Access violation - unknown host: client
This message is caused when then the client's hostname and IP
address are not correctly listed in one or more of /etc/hosts,
NIS or DNS on the server. You need to either change the
appropriate host table (depending on which one(s) are in use
on your server) to list the client's name as it is know to
NetWorker, as that client's primary name, or you need to add
the name listed at the end of the error message to the aliases
attribute of the client's Client resource(s).

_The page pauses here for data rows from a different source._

# Simulated properties of VCo5F20, polymorph S5

The nominal charges in VCo5F20 are V +5, Co +3 and F -1. A structure search gave the polymorphs and their orderings their names. “The learned potential” is the interatomic potential of that search. Our DFT code, like VASP, is a plane-wave DFT code. r²SCAN+EpsX is a hybrid whose share of exact exchange is set by the crystal's calculated ε∞. These logs supplement a report on the compound, whose other calculations supply the inputs that aren't derived here.

S5, an ordered state, as relaxed in r²SCAN+rVV10 with no U, in fractional coordinates:
P1; a 5.290, b 9.603, c 13.772, α 100.5, β 98.6, γ 90.0
V 0.621 0.313 0.849
V 0.128 0.811 0.851
Co 0.555 0.563 0.353
Co 0.929 0.251 0.096
Co 0.842 0.872 0.554
Co 0.062 0.321 0.366
Co 0.431 0.000 0.097
Co 0.562 0.071 0.366
Co 0.934 0.749 0.088
Co 0.344 0.616 0.555
Co 0.056 0.821 0.353
Co 0.433 0.498 0.087
F 0.266 0.169 0.403
F 0.863 0.478 0.327
F 0.154 0.438 0.490
F 0.103 0.088 0.063
F 0.258 0.357 0.125
F 0.504 0.150 0.863
F 0.369 0.341 0.764
F 0.390 0.894 0.962
F 0.459 0.102 0.234
F 0.529 0.795 0.578
F 0.766 0.243 0.404
F 0.945 0.982 0.665
F 0.357 0.391 0.319
F 0.758 0.417 0.132
F 0.602 0.146 0.062
F 0.825 0.248 0.768
F 0.885 0.288 0.961
F 0.002 0.979 0.867
F 0.958 0.222 0.233
F 0.029 0.706 0.577
F 0.257 0.664 0.405
F 0.857 0.976 0.319
F 0.121 0.918 0.485
F 0.103 0.583 0.054
F 0.259 0.853 0.132
F 0.879 0.734 0.765
F 0.330 0.840 0.771
F 0.747 0.485 0.874
F 0.452 0.606 0.228
F 0.652 0.018 0.490
F 0.757 0.748 0.405
F 0.621 0.535 0.485
F 0.364 0.894 0.326
F 0.759 0.910 0.126
F 0.603 0.645 0.054
F 0.257 0.653 0.875
F 0.925 0.788 0.956
F 0.421 0.387 0.956
F 0.952 0.713 0.228
F 0.438 0.565 0.668
V has 6 F at 1.70–1.98 Å; Co has 5 or 6 F at 1.72–2.03 Å.
By those neighbours, no two V share an anion; the Co polyhedra share corners with one another and form sheets. All the bonds between cations and anions together form sheets.

A calculation below may use another cell or other axes, or relax the structure again.

## Magnetism of VCo5F20, polymorph S5

These runs look for the magnetic ground state. They fix a Hubbard U, try several fillings of the open shells, and go on to compare spin orders where there are any to compare.

Starting structure, polymorph S5, as r²SCAN+rVV10 relaxed it
atoms  volume (Å³ an atom)
52     13.074

Our DFT code, linear response in r²SCAN+U, polymorph S5, in a first state, with U in = Co 4.0 eV, cell repeated 1×1×1
Crystal: 52 atoms, lattice volume = 679.838 Å³
Co (atom 42 and its equivalents): n₀ = 6.6425, χ₀ = -0.1677 eV⁻¹, χ = -0.0940 eV⁻¹, U = 4.674 eV
Co (atom 43 and its equivalents): n₀ = 6.6136, χ₀ = -0.1614 eV⁻¹, χ = -0.0923 eV⁻¹, U = 4.631 eV
Co (atom 44 and its equivalents): n₀ = 6.6941, χ₀ = -0.1855 eV⁻¹, χ = -0.0941 eV⁻¹, U = 5.238 eV
Co (atom 45 and its equivalents): n₀ = 6.6173, χ₀ = -0.1659 eV⁻¹, χ = -0.0939 eV⁻¹, U = 4.624 eV
Co (atom 46 and its equivalents): n₀ = 6.6134, χ₀ = -0.1611 eV⁻¹, χ = -0.0923 eV⁻¹, U = 4.628 eV
Co (atom 47 and its equivalents): n₀ = 6.6175, χ₀ = -0.1661 eV⁻¹, χ = -0.0939 eV⁻¹, U = 4.624 eV
Co (atom 48 and its equivalents): n₀ = 6.6181, χ₀ = -0.1650 eV⁻¹, χ = -0.0932 eV⁻¹, U = 4.670 eV
Co (atom 49 and its equivalents): n₀ = 6.6951, χ₀ = -0.1866 eV⁻¹, χ = -0.0943 eV⁻¹, U = 5.242 eV
(the other sites' lines are left out, though they count in each element's mean)

Our DFT code, linear response in r²SCAN+U, polymorph S5, in the lowest state of the search below, with U in = Co 4.77 eV, cell repeated 1×1×1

asm: cannot open path: I/O error
This message generally means that there are bad blocks on the
disk(s) containing the specified file or directory. You
should immediately run a filesystem check on the named client
filesystem and check your client's system error log. If there
are bad block, repair them if possible, or move the filesystem
to a different disk.
asm: cannot stat path: Stale NFS file handle
asm: cannot stat path: Missing file or filesystem
These informational messages (or variants of them for other
operating systems) mean that the when save attempted to test
the named directory to determine if it was a different
filesystem from the one currently being saved, the filesystem
was, in fact NFS mounted, but the mount point was bad. While
this message does not affect the saved data, it does mean you
have a network or NFS problem between the specified client and
one or more of its fileservers. You may need to remount
filesystems on the client, or perhaps reboot it, to correct
the problem.
/path/nsrexecd: Can't make pipe
/path/nsrexecd: Can't fork
fork: No more processes
The specified client-side resource has been exceeded. There
are too many other services running on the client while
savegroup is running. Inspect the client and determine why it
has run out of resources. The client may need to be rebooted.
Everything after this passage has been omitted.